AIM OF THE TASK
Take the material below and reproduce, word for word, only the lines from the line with "Si(111) terminated with" through the line with "amorphous phase of".

DATA FOR REVIEW

DFT results

rVV10 gives monoclinic Se₃Zr in P2₁/m ((001)-plane biaxial strain: +3%) an energy relative to the unstrained cell of 14.81 meV/atom and a mean in-plane stress, positive in tension of 3.026 GPa. PBEsol predicts that cubic AlCLu₃ in Pm3̄m (with the lattice vectors of Y₃AlC) has a density of states within about 0.2 eV of the Fermi level of 0.194 states/eV per atom. PBEsol gives hexagonal BaCuSi in P6̄m2 a density of states within about 0.2 eV of the Fermi level of 0.769 states/eV per atom, a mean Fermi velocity of 3.732 10⁵ m/s, a Drude plasma energy (mean over directions) of 4.288 eV, a Drude plasma energy (in the basal plane) of 5.147 eV, a Drude plasma energy (along c) of 1.481 eV and a resistivity times mean free path, ρλ (mean over directions) of 15.63 10⁻¹⁶ Ω m². PBEsol predicts that cubic CGd₃Sc in Pm3̄m (with the lattice vectors of Gd₃ScO) has a lowest optical phonon at the zone centre (negative if imaginary) of 77.93 cm⁻¹. r2SCAN predicts that monoclinic ordered AgAlS₀.₅Te₀.₅Se in C2 ((001)-plane biaxial strain: +1%) has a lattice constant a of 12.52 Å, a lattice constant b of 6.068 Å, a lattice constant c of 5.996 Å, a density of 4.817 g/cm³, a mean distance to the nearest neighbour of 2.422 Å and a shortest distance from Ag to its first shell of neighbours of 2.552 Å. HSE06 predicts that monoclinic Al₈CoNi₂Pt in C2/m has a density of states within about 0.4 eV of the Fermi level of 0.233 states/eV per atom and a highest zone-centre vibration of the computed cell of 381.2 cm⁻¹. HISS gives CoN in F-43m a volume of 9.1 Å³ per atom. r2SCAN gives tetragonal Al₂Fe₃Ga in P4/mmm ((001)-plane biaxial strain: -3.6%) a net magnetic moment of 0.84 μB per atom. r²SCAN+SOC predicts that tetragonal Al₇Cu in P4/mmm (with the lattice vectors of AgAl₇) (remark: doubtful) has a density of states within about 0.2 eV of the Fermi level of 0.346 states/eV per atom. r2SCAN predicts that orthorhombic BeSSeTe₂Zn₃ in Pmm2 has a mean electronic relative permittivity of 6.726 and a long-wavelength refractive index (mean over directions) of 2.593. HISS gives tetragonal ordered CuIn₀.₅Al₀.₅S₂ in I4̄2m an elastic constant C13 of 63.42 GPa, an elastic constant C33 of 101.7 GPa, an elastic constant C44 of 44.75 GPa, a Poisson's ratio (Hill average) of 0.315, a longitudinal speed of sound in a polycrystal of 5.465 km/s and a transverse speed of sound in a polycrystal of 2.840 km/s. HSE06 gives Ru3PtNi2 in P3m1 (remark: doubtful: the cell isn't fully relaxed) a volume of 13.3 Å³ per atom.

Computed values

Calculations on Ga₂Sr (P6/mmm) with DFT (r2SCAN) yield an E_f of -0.60 eV per atom.
Calculations on NpRb₃O₄ (P2/c) with DFT (r2SCAN) yield an E_f of -2.40 eV per atom.
With DFT (r2SCAN), we obtain for K3CrRh2Se6 (C2/m) an E_f of -0.94 eV per atom.
With r2SCAN+U, we obtain for MnCoLi₃O₅ (C2/m) an E_f of -1.98 eV per atom.
With DFT (r2SCAN), we obtain for Pt₇HfGe₂ (I4/mmm) an E_f of -0.74 eV per atom.
With r2SCAN+U+rVV10, we obtain for PuInMnCl₆ (P3̄1c) an E_f of -1.78 eV per atom.
Calculations on Zn₃AuPd₂ (P4/mmm) with DFT (r2SCAN) yield an E_f of -0.46 eV per atom.
With DFT (r2SCAN), we obtain for Pt₃Gd (Pm3̄m) an E_f of -1.00 eV per atom.
Calculations on BaZn₂As₂O₈ (R3̄) with DFT (r2SCAN) yield an E_f of -1.88 eV per atom.
Calculations on MnSe (Amm2) with DFT (r2SCAN) yield an E_f of -0.83 eV per atom. Measurements on MnSe (Fm-3m) find a formation enthalpy of -156.5 kJ/mol, or -0.8109 eV/atom (powder, 298 K, Knudsen effusion at 1414-1628 K).
With DFT (r2SCAN), we obtain for Ga₁₆Fe₃Sc₄ (P4/mmm) an E_f of -0.39 eV per atom.
With r2SCAN+rVV10, we obtain for IrSrRbCl₆ (P312) an E_f of -1.76 eV per atom.
Calculations on RhLiNa₂H₄ (Cmcm) with DFT (r2SCAN) yield an E_f of -0.37 eV per atom.
With DFT (r2SCAN), we obtain for ZnAuPd₂ (I4/mmm) an E_f of -0.36 eV per atom.
With DFT (r2SCAN), we obtain for Zr2CoPt (Pmc21) an E_f of -0.69 eV per atom.
Calculations on C₂₁H₁₇NO (Pc) with r2SCAN+rVV10 yield an E_f of -0.05 eV per atom.
With r2SCAN+rVV10, we obtain for Sn₂MgTe₃ (Fddd) an E_f of -0.49 eV per atom.
With DFT (r2SCAN), we obtain for IrFe₂W (P4/mmm) an E_f of -0.02 eV per atom.
With DFT (r2SCAN), we obtain for HfTiNbPd (P4mm) an E_f of -0.33 eV per atom.
Calculations on FeTe (Cmme) with r2SCAN+rVV10 yield an E_f of -0.10 eV per atom.
Calculations on Ag4BiF8 (R-3m) with DFT (r2SCAN) yield an E_f of -1.51 eV per atom.
Calculations on CrF₄ (I4₁md) with r2SCAN+U yield an E_f of -2.60 eV per atom. As measured, CrF4 (phase not stated) has a formation enthalpy of -286.5 kcal/mol (298 K).
With r2SCAN+rVV10, we obtain for C₈H₃NOS₂ (P2₁/c) an E_f of 0.02 eV per atom.
With DFT (r2SCAN), we obtain for Ni₁₄MnTa (P4/mmm) an E_f of -0.09 eV per atom.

AgTaO3 (silver tantalate) (R-3c, No. 167)
functional: GGA-PBEsol
atomic volume: 12.0 Å³/atom
lab value: AgTaO3 (R3c): volume = 12.10 Å³/atom (diffraction)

(001) ordered ZrTiGe0.5Si0.5 surface [P4mm, #99], Zr termination above Ge and, on the other side, Zr termination above Si by r²SCAN -> surface energy averaged over both terminations 1.85 J m-2, directionally averaged mean tensile surface stress f -1.0 N/m
(10-1) CrSb(PO4)2 surface [P21/m, #11], O termination above 2 O by r²SCAN+U -> surface energy γ 0.4 J m-2
potassium metatitanate [Cmcm, #63], Al_{Ti} by HSE -> donor level (+/0) above E_v 1.23 eV, donor level (+/0) below E_c 3.96 eV, acceptor level (0/-) above E_v 1.52 eV, acceptor level (0/-) below E_c 3.67 eV
silver metagermanate [P212121, #19], C_{O}, Wyckoff position 4a (0.19, 0.64, 0.71) by DD-RSH-CAM -> transition level (2+/0) above E_v 0.99 eV, transition level (2+/0) below E_c 1.11 eV, acceptor level (0/-) above E_v 1.95 eV, acceptor level (0/-) below E_c 0.15 eV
DFT results

At the MACE-MPA-0+D3(BJ) (machine-learned potential) level, alpha-GaLiO2 shows a cell volume per atom of 9 Å3/atom. Experimentally, GaLiO2 (Pna21) has a volume of 10.75 Å³/atom (diffraction). At the GGA-PBE level, Li2TaNbO6 [P4/m] shows an enthalpy of formation of -2.6 eV/atom. At the r²SCAN level, K3NbO8 [I-42m] (remark: doubtful: it includes the strain energy of another functional's geometry) shows an enthalpy of formation of -1.5 eV/atom. At the GGA-PBE level, CsCl-type AgLi [Pm-3m] shows a density of 5.962 g/cc, an average nearest-neighbor distance of 2.749 angstrom, a lattice parameter a of 3.174 angstrom and an average of the 8 shortest interatomic distances from the Li site of 2.749 angstrom. Measurements on it find a density of 5.99 g/cm³ (CsCl type) and a = 3.174 Å (cubic).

DFT results

Crystal	System	Functional	Remark	Result
Si(111) terminated with one Cl per outermost Si atom	etch step (*Si)SiCl3 + *Si-Cl → *Si-*Si + SiCl4(g), where the two that stay were already bonded before the step (SiCl4 leaving, with a neighbour's Cl; once the site has reacted with 2 HCl), in-plane supercell area: 1.15 nm2	HSE06-D3(BJ)//r²SCAN+rVV10 with a CCSD(T) cluster correction	not checked against measurements; includes the strain of a crowded layer	reaction energy (to the adsorbed products, before desorption) -0.59 eV
reaction Rh(C2H4)2(acac)* → Rh(CH3C(O)CHC(CH2)O)(C2H4)2* + H* on Rh(211)	acac: acetylacetonate	r²SCAN+rVV10//rev-vdW-DF2	this method puts whole depositions too far uphill; the slab's lower magnetic state isn't used	reaction energy (each species adsorbed separately) -1.52 eV
cyclo[C(CHCH)CCHCHCHCH]* + O* → cyclo[C(CHCH)CCCHCHCH]* + OH* on Mo(321)	-	RPBE//rev-vdW-DF2	not checked against measurements	reaction energy (each species adsorbed separately) -0.39 eV
amorphous phase of Si$_3$N$_4$	reaction Si-N + H2 → Si-H + H-N of one molecule with one Si-N bond, at one 1.66 Å bond selected for low transition-state and product energies, attacked Si coordinated by 4 N, leaving N by 2 Si, Si–N–Si angle 113°	r²SCAN+rVV10	this method missed its lab check on reaction energies; a learned potential made the glass; the attacked bond doesn't fully break	reaction energy (from the free gas and the empty glass, negative if favourable) -0.38 eV
decomposition of surface-bound CH$_4$ to surface-bound CH$_3$ and hydrogen adatom on Ru(10$\bar{1}$5)	-	RPBE//rev-vdW-DF2	not checked against measurements	reaction energy (each species adsorbed separately) -0.36 eV
(001)-(2×1) surface of Si, clean away from the reaction site	reaction SiH2Cl* → SiH2* + Cl* (decomposition of an adsorbed fragment; the group's Cl moves to a surface Si atom that is three or more bonds from its site, and its Si atom bonds to a surface Si atom that is two bonds from its site) at the two atoms of one dimer (Si-SiH2Cl and Ge-Cl), 2.36 nm² simulation cell	HSE06-D3(BJ)//r²SCAN+rVV10	not checked against measurements; a state with two lone dangling bonds may have a lower, spin-polarized form	reaction energy -0.55 eV
the reaction NH3* + O* → NH2* + OH* on Al-terminated Al3Ti(110)	-	r²SCAN+rVV10//rev-vdW-DF2	not checked against measurements	reaction energy (each species adsorbed separately) 0.30 eV
the reaction Ni(CH3N(CH3)CH2C(CH3)O)* → Ni* + CH3N(CH3)CH2C(CH3)O* on Si-terminated NiSi2(111)	-	RPBE//rev-vdW-DF2	this method puts whole depositions too far uphill	reaction energy (each species adsorbed separately) 0.17 eV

ANSWER BOX
Si(111) terminated with one Cl per outermost Si atom	etch step (*Si)SiCl3 + *Si-Cl → *Si-*Si + SiCl4(g), where the two that stay were already bonded before the step (SiCl4 leaving, with a neighbour's Cl; once the site has reacted with 2 HCl), in-plane supercell area: 1.15 nm2	HSE06-D3(BJ)//r²SCAN+rVV10 with a CCSD(T) cluster correction	not checked against measurements; includes the strain of a crowded layer	reaction energy (to the adsorbed products, before desorption) -0.59 eV
reaction Rh(C2H4)2(acac)* → Rh(CH3C(O)CHC(CH2)O)(C2H4)2* + H* on Rh(211)	acac: acetylacetonate	r²SCAN+rVV10//rev-vdW-DF2	this method puts whole depositions too far uphill; the slab's lower magnetic state isn't used	reaction energy (each species adsorbed separately) -1.52 eV
cyclo[C(CHCH)CCHCHCHCH]* + O* → cyclo[C(CHCH)CCCHCHCH]* + OH* on Mo(321)	-	RPBE//rev-vdW-DF2	not checked against measurements	reaction energy (each species adsorbed separately) -0.39 eV
amorphous phase of Si$_3$N$_4$	reaction Si-N + H2 → Si-H + H-N of one molecule with one Si-N bond, at one 1.66 Å bond selected for low transition-state and product energies, attacked Si coordinated by 4 N, leaving N by 2 Si, Si–N–Si angle 113°	r²SCAN+rVV10	this method missed its lab check on reaction energies; a learned potential made the glass; the attacked bond doesn't fully break	reaction energy (from the free gas and the empty glass, negative if favourable) -0.38 eV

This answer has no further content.